IIED has set up the Critical Theme seminars to explore new ideas, highlight new research and broaden the knowledge of its staff.
The seminar was recorded, and the main presentation and discussion can be viewed above and on IIED's YouTube channel.
Norton's introduction to the event is also available to listen to below, and on IIED's Audioboom channel.
The meeting was covered on Twitter, and a round-up of the live coverage is available on IIED's Storify site.
About the speakers
Alex Randall, programme manager, Climate and Migration Coalition: The Climate and Migration Coalition is a network of refugee and migration organisations working together on issues around climate, displacement and disasters. Randall was lead author on the Moving Stories project, a report exploring the testimonies of people displaced by climate change impacts.
He is author of several academic papers looking at migration and climate change, and specifically at how the issue is reported by the media and perceived by the public. The Climate and Migration Coalition has advised several international agencies and NGOs on issues around migration and climate change and what the issue means for their organisations.
Megan Rowling, climate correspondent, Thomson Reuters Foundation: Rowling reports on climate change policy, humanitarian crises and sustainable development for the Thomson Reuters Foundation, based in Barcelona. She specialises in the impacts of climate change on developing countries, and solutions to the problem, including disaster risk reduction and climate finance.
She has worked to develop the foundation's reporting on climate change since the mid-2000s. Before that, she was a print and television journalist in Britain, France and Japan, working for Reuters, the BBC, the Times, the Guardian and New Internationalist, among others.

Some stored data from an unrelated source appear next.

We ran GGA-PBEsol on triclinic AlGaInSb3 (P1) (P1 ordered phase) (remark: doubtful: the cells may differ in a second way, such as a distortion that only some of them made, so their differences needn't come from the stated change) and found that its D(E) averaged from about 0.4 eV below to about 0.4 eV above E_F is 0.469 states/eV per atom and its energy relative to the ordered I4mm structure is 1.244 meV atom⁻¹.

We ran optB88-vdW on TiSn3S4Se4 (Pm) and found that its D(E) averaged from about 0.4 eV below to about 0.4 eV above E_F is 0.275 states/eV per atom.

We ran GGA-PBEsol on orthorhombic Al4Cu2NiRh (Amm2) and found that its D(E) averaged from about 0.4 eV below to about 0.4 eV above E_F is 0.302 states/eV per atom.

We ran DFT-LDA on monoclinic Ge3Mg2S6Zn (P2/m) and found that its D(E) averaged from about 0.4 eV below to about 0.4 eV above E_F is 0.057 states/eV per atom.

When monoclinic BaGa2GeZn (C2) is calculated with OFR2, the D(E) averaged from about 0.4 eV below to about 0.4 eV above E_F is 0.308 states/eV per atom.

We ran GGA-PBEsol on monoclinic As2CuSrZn (C2) and found that its D(E) averaged from about 0.4 eV below to about 0.4 eV above E_F is 0.331 states/eV per atom and its energy relative to the ordered I-4m2 structure is -0.188 meV atom⁻¹.

When trigonal SSe9Sn3W2 (P3m1) is calculated with MGGAC, the D(E) averaged from about 0.4 eV below to about 0.4 eV above E_F is 0.259 states/eV per atom.

When monoclinic Co2CuIr2PtSi6 (Pm) is calculated with DFT-LDA (remark: doubtful: the cells may differ in a second way, such as a distortion that only some of them made, so their differences needn't come from the stated change), the D(E) averaged from about 0.4 eV below to about 0.4 eV above E_F is 0.376 states/eV per atom.

When monoclinic Ag2Al9Cu4 (C2) is calculated with SCAN+rVV10, the D(E) averaged from about 0.4 eV below to about 0.4 eV above E_F is 0.299 states/eV per atom.

We ran OFR2 on orthorhombic Nb11Ta (Cmmm) (under 6 GPa) and found that its D(E) averaged from about 0.4 eV below to about 0.4 eV above E_F is 1.389 states/eV per atom.

When rhombohedral Ba4O12Ru3Ti (R-3m) is calculated with GGA-PBEsol, the D(E) averaged from about 0.4 eV below to about 0.4 eV above E_F is 0.450 states/eV per atom, the spin polarization P close to the Fermi level is -14.39 % and the largest local spin magnetic moment μ_spin is 0.762 μB.

We ran r²SCAN on tetragonal Au3Ni4 (I4/mmm) (ferromagnetic) and found that its D(E) averaged from about 0.4 eV below to about 0.4 eV above E_F is 0.836 states/eV per atom, its spin polarization P close to the Fermi level is -62.67 % and its largest local spin magnetic moment μ_spin is 0.752 μB.

We ran TM on Ti4CoNiAl5 (Pm) (-3% biaxial strain in the (010) plane, other dimensions held) and found that its D(E) averaged from about 0.4 eV below to about 0.4 eV above E_F is 0.567 states/eV per atom.

When Ti3TaC3 (Cmcm) is calculated with mBEEF, the D(E) averaged from about 0.4 eV below to about 0.4 eV above E_F is 0.348 states/eV per atom.

We ran GGA-PBEsol on rhombohedral BaCaIr3Rh (R-3m) and found that its D(E) averaged from about 0.4 eV below to about 0.4 eV above E_F is 1.081 states/eV per atom.

When Ir2AlInO8 (P-1) is calculated with GGA-PBEsol, the D(E) averaged from about 0.4 eV below to about 0.4 eV above E_F is 0.494 states/eV per atom.

We ran GGA-PBEsol on monoclinic Fe3Ir8 (C2/m) and found that its D(E) averaged from about 0.4 eV below to about 0.4 eV above E_F is 1.058 states/eV per atom, its spin polarization P close to the Fermi level is 1.11 %, its Hill shear modulus is 185.3 GPa, its E_Hill is 460.7 GPa, its largest local spin magnetic moment μ_spin is 2.342 μB and its ν_H is 0.243.

When trigonal PtS10Sn2V2 (P-3m1) is calculated with GGA-PBEsol (remark: doubtful: the average over energy may be far from the value at the Fermi level itself, and can even change the other way), the D(E) averaged from about 0.4 eV below to about 0.4 eV above E_F is 0.366 states/eV per atom.

We ran LDA (VWN) on trigonal Mo2Re2S7Se (P3m1) (under 1.5 GPa) and found that its D(E) averaged from about 0.4 eV below to about 0.4 eV above E_F is 0.520 states/eV per atom.

When Sr2CaIrS6 (P21/c) is calculated with r²SCAN+rVV10, the D(E) averaged from about 0.4 eV below to about 0.4 eV above E_F is 0.614 states/eV per atom.

When orthorhombic Si2W (Pnma) (biaxially strained by +0.8% in the (001) plane) is calculated with HSE, the D(E) averaged from about 0.4 eV below to about 0.4 eV above E_F is 0.067 states/eV per atom, the E_strain is 2.578 meV atom⁻¹ and the average in-plane normal stress (+ tensile, − compressive) is 3.645 GPa.

When SrBaHfVO6 (F-43m) (no spin) is calculated with WC, the D(E) averaged from about 0.4 eV below to about 0.4 eV above E_F is 0.406 states/eV per atom and the ΔE with respect to the FM-initialized state is 65.26 meV per V atom.

When trigonal Pt2Re2Se5Te3 (P3m1) is calculated with GAM, the D(E) averaged from about 0.4 eV below to about 0.4 eV above E_F is 0.643 states/eV per atom and the spin polarization P close to the Fermi level is 8.63 %.

When trigonal S2Se2Sn3Te2 (P-3m1) (P3m1 ordering, 17% unlike pairs) is calculated with r²SCAN+D3(BJ), the D(E) averaged from about 0.4 eV below to about 0.4 eV above E_F is 0.229 states/eV per atom and the energy difference ΔE with respect to the P3m1 arrangement having 33% dissimilar-atom pairs is -0.124 meV atom⁻¹.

About the Critical Theme series
IIED set up the 'Critical Theme' discussion series to explore new ideas and to broaden the knowledge of its staff and partners.
The seminars cover a wide range of speakers and topics. Previous events have looked at 'Tacking inequality and unsustainable consumption', 'Gender and environmental change', 'Pollution, politics and social media in China', and the 'Links between climate change and food security'.
Other events have focused on the governance of Marine Protected Areas, the Asian Coalition for Housing Rights (ACHR) and its work on reducing urban poverty, and the importance of meaningful stakeholder reporting.